--- Page extract ---
The disciplinary rules that will be
applicable to Limited Underwriting
Members and their associated persons
(with the exception of Rules 8211, 9400,
and 9557 that are not relevant to the
new membership type as described
above) 97 are the same as those that
apply to existing Members of the
Exchange and associated persons of
such Members. The Commission
previously found that the Exchange’s
disciplinary rules are consistent with
the requirements of sections 6(b)(6) and
6(b)(7) of the Act in that they provide
a fair procedure for the disciplining of
members and persons associated with
members.98 For similar reasons, the
Commission believes that, consistent
with the requirements of sections 6(b)(6)
and 6(b)(7),99 the Exchange’s
disciplinary rules and procedures
should provide a fair procedure for the
disciplining of Limited Underwriting
Members and persons associated with
such members, and for prohibiting or
limiting access with respect to services
offered by the Exchange. The
Commission also believes for similar
reasons as previously found, consistent
with the requirements of section 6(b)(1)
of the Act,100 that the proposed rules
should provide the Exchange with the
ability to enforce compliance as to
Limited Underwriting Members and
their associated persons with the
provisions of the Act, the rules and
regulations thereunder, and the rules of
the Exchange.101
The Exchange has also proposed to
subject Limited Underwriting Members
to General 9, Sections 1, 20, and 21.
General 9, Section 1 includes general
standards by which Members must
abide, such as requiring Members to
observe high standards of commercial
honor and just and equitable principles
of trade. General 9, Section 20 requires
Members to establish and maintain a
system to supervise the activities of
each registered representative and
associated person. General 9, Section 21
requires, among other things, for
Members to test that their supervisory
procedures are reasonably designed to
achieve compliance with applicable
97 See
supra notes 49–52 and accompanying text.
---
> [Try it]:
Use the text on the disciplinary rules for Limited Underwriting Members to answer these short questions.
1. Which three rules are named as exceptions because they are not relevant to the new membership type?
2. Under which section of the Act does the Commission discuss the Exchange's ability to enforce compliance?
3. What does General 9, Section 20 require Members to establish and maintain?
--- Entries shown ---
monoclinic TiNiCu$_{2}$ (space group #11), under biaxial strain of -1% in the (001) plane | r²SCAN | longest Ni–neighbour distance in the first coordination sphere 2.785 Å | strain perpendicular to the (001) plane 0.874 %
orthorhombic nickel monogermanide, uniaxial strain ε = -1% along [001] | r²SCAN | longest Ni–neighbour distance in the first coordination sphere 2.793 Å | average transverse strain 0.297 %
Ni4B3 (space group Pnma), at 6 GPa | r²SCAN | longest Ni–neighbour distance in the first coordination sphere 2.590 Å | dilatation ΔV/V -2.038 %
orthorhombic CoNiZnO$_{4}$ (space group #74) | GGA-PBEsol | longest Ni–neighbour distance in the first coordination sphere 2.023 Å
Zr3NiO (space group Cmcm), -1% uniaxial strain along [100] | r²SCAN | longest Ni–neighbour distance in the first coordination sphere 2.656 Å | average transverse strain 0.292 %
orthorhombic Y$_{2}$Ni$_{8}$SiGe (space group #71), under biaxial strain of +2% in the (001) plane | r²SCAN | longest Ni–neighbour distance in the first coordination sphere 2.936 Å | strain perpendicular to the (001) plane -1.515 %
FeCoNi6 (space group Cmcm), +0.5% biaxial strain in the (010) plane | GGA-PBEsol | longest Ni–neighbour distance in the first coordination sphere 2.500 Å | strain perpendicular to the (010) plane -0.586 %
orthorhombic NiAg$_{8}$In$_{5}$ (space group #38), under 5 GPa pressure | r²SCAN | longest Ni–neighbour distance in the first coordination sphere 3.051 Å | dilatation ΔV/V -4.896 %
SrIrNi (space group Imma), +0.8% uniaxial strain along [100] | r²SCAN | longest Ni–neighbour distance in the first coordination sphere 2.679 Å | average transverse strain -0.321 %
orthorhombic Co$_{2}$Ni$_{3}$Al$_{3}$ (space group #38), under 5 GPa pressure | GGA-PBEsol | longest Ni–neighbour distance in the first coordination sphere 2.921 Å | dilatation ΔV/V -2.458 %
orthorhombic Fe$_{2}$Ni (space group #71), under biaxial strain of -1% in the (010) plane | GGA-PBEsol | longest Ni–neighbour distance in the first coordination sphere 2.587 Å | strain perpendicular to the (010) plane 1.517 %
monoclinic NiAl$_{2}$ (space group #12), under biaxial strain of +1.5% in the (100) plane | r²SCAN | longest Ni–neighbour distance in the first coordination sphere 2.907 Å | strain perpendicular to the (100) plane -0.812 %
monoclinic Fe$_{3}$Co$_{2}$Ni$_{7}$ (space group #5), under biaxial strain of -2% in the (001) plane | GGA-PBEsol | longest Ni–neighbour distance in the first coordination sphere 2.483 Å | strain perpendicular to the (001) plane 1.088 %
orthorhombic Ni$_{5}$Cu$_{2}$Au$_{2}$ (space group #71), under biaxial strain of -1% in the (001) plane | GGA-PBEsol | longest Ni–neighbour distance in the first coordination sphere 2.715 Å | strain perpendicular to the (001) plane 1.022 %
orthorhombic PdPtNi$_{4}$B$_{2}$ (space group #38), under biaxial strain of -0.8% in the (001) plane | r²SCAN | longest Ni–neighbour distance in the first coordination sphere 2.033 Å | strain perpendicular to the (001) plane 1.024 %
monoclinic Co$_{5}$Pd$_{2}$Ni$_{5}$ (space group #12), under biaxial strain of -2% in the (010) plane | r²SCAN | longest Ni–neighbour distance in the first coordination sphere 2.639 Å | strain perpendicular to the (010) plane 2.266 %
orthorhombic NiPdIn$_{2}$ (space group #25), under biaxial strain of +1% in the (001) plane | r²SCAN | longest Ni–neighbour distance in the first coordination sphere 3.246 Å | strain perpendicular to the (001) plane -1.042 %
wolframite-type nickel(II) molybdate, uniaxial strain ε = +0.8% along [010] | HSE | longest Ni–neighbour distance in the first coordination sphere 2.120 Å | average transverse strain -0.239 %
orthorhombic BaYb$_{2}$NiO$_{5}$ (space group #71), uniaxial strain ε = +1.5% along [001] | HSE | longest Ni–neighbour distance in the first coordination sphere 1.854 Å | average transverse strain -0.394 %
orthorhombic TaNb$_{3}$Ni$_{8}$Cu$_{4}$ (space group #42) | r²SCAN | longest Ni–neighbour distance in the first coordination sphere 2.642 Å
orthorhombic CoNiInSb (space group #51), under biaxial strain of -1.5% in the (100) plane | GGA-PBEsol | longest Ni–neighbour distance in the first coordination sphere 2.597 Å | strain perpendicular to the (100) plane 2.037 %
monoclinic Zr$_{2}$NiGeSi (space group #12), under biaxial strain of -1.2% in the (001) plane | r²SCAN | longest Ni–neighbour distance in the first coordination sphere 2.438 Å | strain perpendicular to the (001) plane 0.993 %
orthorhombic ScNiAl$_{2}$ (space group #63) | r²SCAN | longest Ni–neighbour distance in the first coordination sphere 2.916 Å
orthorhombic TaVNi$_{6}$ (space group #25), under biaxial strain of +1.2% in the (010) plane | r²SCAN | longest Ni–neighbour distance in the first coordination sphere 2.680 Å | strain perpendicular to the (010) plane -0.881 %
---
> [Response to this exercise]:
1. Rules 8211, 9400, and 9557.
2. Section 6(b)(1).
3. A system to supervise the activities of each registered representative and associated person.